After making and selling about 1,000 bottles, Callahan and the distillery are focused on securing the crucial ingredients to continue production. Callahan estimated it would take until around mid-week next week to produce more, and that they will likely start making alcohol solely for their hand sanitizer. The bottles cost a $2 minimum donation, with 100% of the proceeds being donated.

Once the distillery gets the necessary ingredients, namely aloe, Callahan estimates it will be able to produce around 2,000 of the 50 milliliter, 60% alcohol bottles every couple of days. Callahan also noted that he will likely look to bring on volunteers to help bottle the sanitizer in an attempt to increase production. Anyone interested in volunteering can email info@tnhilldistillery.com.

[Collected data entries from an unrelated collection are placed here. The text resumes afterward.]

Relaxed structures: Pt3Ag2

One point defect at a time was put into Pt3Ag2: Ag vacancy (site 2 of 4); Ag vacancy (site 3 of 4); Pt vacancy (site 2 of 6). The perfect cell has 30 atoms. Its lattice was held, and the atoms relaxed.

Pt3Ag2 (P1), relaxed in r2SCAN:
30
Lattice="5.6989 4.8342 0.0141 2.5067 -2.0608 -6.7275 -6.4726 2.7814 -6.7371" pbc="T T T"
Ag -0.725 1.84 -11.407
Ag -3.152 0.666 -10.737
Pt 0.064 4.164 -10.053
Pt 4.957 4.162 -10.045
Pt -2.371 3.027 -9.386
Pt 2.522 3.025 -9.378
Ag -4.801 1.691 -8.725
Ag 0.091 1.688 -8.717
Pt -2.348 0.453 -8.013
Pt 2.544 0.451 -8.005
Pt -1.542 5.29 -8.007
Ag 0.055 -0.8 -7.35
Ag -4.031 4.04 -7.352
Ag 0.861 4.037 -7.344
Pt -1.582 2.776 -6.732
Pt 3.31 2.773 -6.724
Pt -4.019 1.543 -6.013
Pt 0.874 1.54 -6.005
Pt 5.767 1.537 -5.997
Pt -1.607 0.41 -5.345
Pt 3.285 0.407 -5.337
Pt -0.801 5.247 -5.339
Ag 0.854 -0.939 -4.678
Ag 1.661 3.898 -4.672
Ag -0.766 2.724 -4.001
Ag 4.127 2.721 -3.993
Pt 1.644 1.386 -3.324
Pt -0.791 0.249 -2.657
Ag 2.477 3.747 -1.981
Pt 5.696 4.832 0.012

Pt3Ag2 (P1), relaxed in PBEsol:
30
Lattice="5.6515 4.7902 0.0173 2.4863 -2.0472 -6.6729 -6.4237 2.7573 -6.6821" pbc="T T T"
Ag -0.725 1.822 -11.313
Ag -3.135 0.645 -10.648
Pt 0.061 4.129 -9.972
Pt 4.915 4.125 -9.963
Pt -2.354 2.985 -9.306
Pt 2.5 2.98 -9.297
Ag -4.768 1.68 -8.652
Ag 0.085 1.675 -8.643
Pt -2.334 0.452 -7.952
Pt 2.52 0.447 -7.943
Pt -1.536 5.247 -7.944
Ag 0.057 -0.791 -7.295
Ag -3.999 4.009 -7.295
Ag 0.855 4.004 -7.286
Pt 2.487 -2.04 -6.667
Pt -1.569 2.759 -6.667
Pt 3.284 2.755 -6.658
Pt -3.988 1.534 -5.966
Pt 0.866 1.529 -5.957
Pt 5.72 1.525 -5.948
Pt -1.594 0.39 -5.304
Pt 3.26 0.385 -5.295
Pt -0.796 5.185 -5.295
Ag 0.845 -0.93 -4.639
Ag 1.643 3.865 -4.631
Ag -0.767 2.688 -3.966
Ag 4.087 2.683 -3.957
Pt 1.631 1.377 -3.298
Pt -0.784 0.232 -2.633
Ag 2.453 3.717 -1.962

A neutral Ag vacancy (site 2 of 4) in Pt3Ag2 (P1), 30-atom cell, relaxed in r2SCAN:
29
Lattice="5.6989 4.8342 0.0141 2.5067 -2.0608 -6.7275 -6.4726 2.7814 -6.7371" pbc="T T T"
Ag -3.005 0.745 -10.777
Pt 0.037 4.094 -10.096
Pt 4.959 4.133 -10.058
Pt -2.373 3.074 -9.394
Pt 2.501 3.054 -9.404
Ag 0.046 1.674 -8.778
Ag -4.781 1.669 -8.736
Pt -2.346 0.448 -8.025
Pt 2.536 0.453 -8.006
Pt -1.547 5.291 -7.989
Ag 0.845 4.026 -7.357
Ag 5.755 4.016 -7.33
Ag -4.019 4.023 -7.245
Pt -1.595 2.777 -6.732
Pt 3.298 2.777 -6.732
Pt -0.761 7.607 -6.724
Pt -3.99 1.542 -6
Pt 0.861 1.533 -6.005
Pt 5.762 1.484 -5.949
Pt -1.6 0.417 -5.347
Pt 3.306 0.44 -5.319
Pt -0.815 5.265 -5.327
Ag 0.894 -0.962 -4.675
Ag 1.637 3.88 -4.67
Ag -0.853 2.767 -4.035
Ag 4.131 2.754 -3.991
Pt 1.631 1.381 -3.307
Pt -0.781 0.268 -2.661
Ag 2.475 3.728 -1.956

A neutral Ag vacancy (site 2 of 4) in Pt3Ag2 (P1), 30-atom cell, relaxed in PBEsol:
29
Lattice="5.6515 4.7902 0.0173 2.4863 -2.0472 -6.6729 -6.4237 2.7573 -6.6821" pbc="T T T"
Pt -3.923 0.713 -13.344
Ag -3.016 0.706 -10.68
Pt 0.041 4.07 -10.012
Pt 4.916 4.109 -9.976
Pt -2.349 3.015 -9.316
Pt 2.482 3.001 -9.317
Ag -4.751 1.665 -8.66
Ag 0.047 1.666 -8.7
Pt -2.33 0.452 -7.964
Pt 2.514 0.45 -7.945
Pt -1.539 5.248 -7.931
Ag 0.842 3.998 -7.297
Ag 5.71 3.985 -7.273
Ag -3.986 3.995 -7.204
Pt -1.581 2.767 -6.66
Pt 3.276 2.757 -6.663
Pt -3.962 1.541 -5.95
Pt 0.855 1.525 -5.957
Pt 5.715 1.474 -5.906
Pt -1.591 0.397 -5.306
Pt 3.28 0.404 -5.281
Pt -0.818 5.193 -5.287
Ag 0.874 -0.95 -4.636
Ag 1.622 3.853 -4.63
Ag -0.842 2.723 -3.992
Ag 4.089 2.705 -3.955
Pt 1.623 1.375 -3.287
Pt -0.776 0.246 -2.636
Ag 2.451 3.704 -1.942

A neutral Ag vacancy (site 3 of 4) in Pt3Ag2 (P1), 30-atom cell, relaxed in r2SCAN:
29
Lattice="5.6989 4.8342 0.0141 2.5067 -2.0608 -6.7275 -6.4726 2.7814 -6.7371" pbc="T T T"
Ag -0.738 1.834 -11.407
Ag -3.207 0.698 -10.669
Pt 0.057 4.172 -10.053
Pt 4.945 4.164 -10.035
Pt -2.376 3.034 -9.378
Pt 2.516 3.05 -9.379
Ag 0.105 1.7 -8.703
Pt 2.554 0.424 -7.998
Pt -2.368 0.504 -8.009
Pt -1.506 5.323 -8.045
Ag -4.033 3.976 -7.386
Ag 0.87 4.122 -7.386
Ag 5.751 4.028 -7.325
Pt -0.733 7.571 -6.77
Pt -1.57 2.795 -6.733
Pt 3.296 2.77 -6.739
Pt 0.876 1.54 -5.995
Pt 5.773 1.525 -6.013
Pt -4.028 1.557 -6.025
Pt -1.609 0.42 -5.34
Pt 3.285 0.393 -5.334
Pt -0.796 5.259 -5.347
Ag 1.653 3.896 -4.682
Ag 6.561 3.873 -4.618
Ag -0.761 2.721 -3.986
Ag 4.118 2.719 -4.012
Pt 1.647 1.308 -3.299
Pt -0.77 0.232 -2.642
Ag 2.47 3.727 -1.99

A neutral Ag vacancy (site 3 of 4) in Pt3Ag2 (P1), 30-atom cell, relaxed in PBEsol:
29
Lattice="5.6515 4.7902 0.0173 2.4863 -2.0472 -6.6729 -6.4237 2.7573 -6.6821" pbc="T T T"
Ag -0.736 1.818 -11.312
Ag -3.185 0.673 -10.587
Pt 0.054 4.14 -9.969
Pt 4.904 4.127 -9.955
Pt -2.364 2.987 -9.299
Pt 2.493 3.001 -9.297
Ag 0.095 1.686 -8.632
Pt -2.355 0.498 -7.95
Pt -1.5 5.277 -7.976
Pt 2.529 0.426 -7.94
Ag 0.055 -0.796 -7.285
Ag -4.001 3.95 -7.328
Ag 0.862 4.083 -7.325
Pt -1.559 2.777 -6.669
Pt 3.273 2.755 -6.67
Pt -0.732 7.52 -6.696
Pt -3.997 1.547 -5.979
Pt 5.725 1.514 -5.961
Pt 0.867 1.53 -5.948
Pt -1.596 0.398 -5.3
Pt 3.259 0.371 -5.294
Pt -0.791 5.198 -5.303
Ag 6.504 3.841 -4.578
Ag 1.635 3.862 -4.638
Ag -0.763 2.685 -3.954
Ag 4.079 2.679 -3.971
Pt 1.635 1.306 -3.275
Pt -0.761 0.216 -2.618
Ag 2.449 3.7 -1.968

A neutral Pt vacancy (site 2 of 6) in Pt3Ag2 (P1), 30-atom cell, relaxed in r2SCAN:
29
Lattice="5.6989 4.8342 0.0141 2.5067 -2.0608 -6.7275 -6.4726 2.7814 -6.7371" pbc="T T T"
Ag -0.734 1.804 -11.444
Ag -3.178 0.66 -10.741
Pt 0.092 4.073 -10.112
Pt 4.933 4.146 -10.048
Pt -2.332 3.017 -9.376
Pt 2.513 3.026 -9.356
Ag 0.086 1.657 -8.715
Ag 0.776 6.486 -8.71
Pt -2.389 0.452 -8.01
Pt 2.584 0.456 -7.986
Ag -3.957 4.056 -7.365
Ag 0.736 4.056 -7.395
Ag 0.055 -0.784 -7.34
Pt -1.592 2.729 -6.731
Pt 3.31 2.788 -6.725
Pt 8.186 2.769 -6.717
Pt 0.886 1.556 -6.001
Pt 5.77 1.57 -5.981
Pt 1.633 6.358 -6.031
Pt -0.826 5.24 -5.442
Pt -1.616 0.39 -5.317
Pt 3.321 0.452 -5.311
Ag 0.867 -0.91 -4.663
Ag 1.668 3.891 -4.673
Ag -0.754 2.753 -4.019
Ag 4.19 2.73 -3.893
Pt 1.701 1.395 -3.287
Pt -0.788 0.333 -2.666
Ag 2.56 3.746 -1.943

A neutral Pt vacancy (site 2 of 6) in Pt3Ag2 (P1), 30-atom cell, relaxed in PBEsol:
29
Lattice="5.6515 4.7902 0.0173 2.4863 -2.0472 -6.6729 -6.4237 2.7573 -6.6821" pbc="T T T"
Ag -0.731 1.795 -11.344
Ag -3.157 0.64 -10.65
Pt 0.082 4.056 -10.02
Pt 4.895 4.113 -9.965
Pt -2.323 2.977 -9.297
Pt 2.491 2.981 -9.281
Ag 0.079 1.651 -8.642
Ag 0.775 6.437 -8.632
Pt -2.37 0.453 -7.948
Pt 2.558 0.451 -7.928
Ag 0.059 -0.778 -7.286
Ag -3.929 4.024 -7.308
Ag 0.744 4.024 -7.33
Pt -1.576 2.724 -6.665
Pt 8.126 2.747 -6.65
Pt 3.284 2.769 -6.66
Pt 0.876 1.542 -5.953
Pt 1.623 6.309 -5.974
Pt 5.726 1.551 -5.939
Pt -0.821 5.179 -5.387
Pt -1.603 0.372 -5.282
Pt 3.289 0.42 -5.277
Ag 0.854 -0.908 -4.624
Ag 1.647 3.859 -4.631
Ag -0.758 2.711 -3.979
Ag 4.143 2.688 -3.87
Pt 1.682 1.384 -3.269
Pt -0.782 0.301 -2.638
Ag 2.528 3.716 -1.93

“We’ve had an unbelievable response,” Callahan said. “I think we’re going to be able to help out a lot more people than we initially intended, so that’s a whole new aspect of what we got going on right now.”

As he prepared for the next release of the sanitizer, Callahan said the distillery increased its vodka production and will hold a sale on its vodka as a means to get people in their doors and clear inventory ahead of the next batch of sanitizer this weekend.

“We’re happy to do it for our community,” Callahan said. “It’s just a unique opportunity, and right now since we’ve had such a great response we feel it’s kind of our duty to do it and play our part, which is really cool.”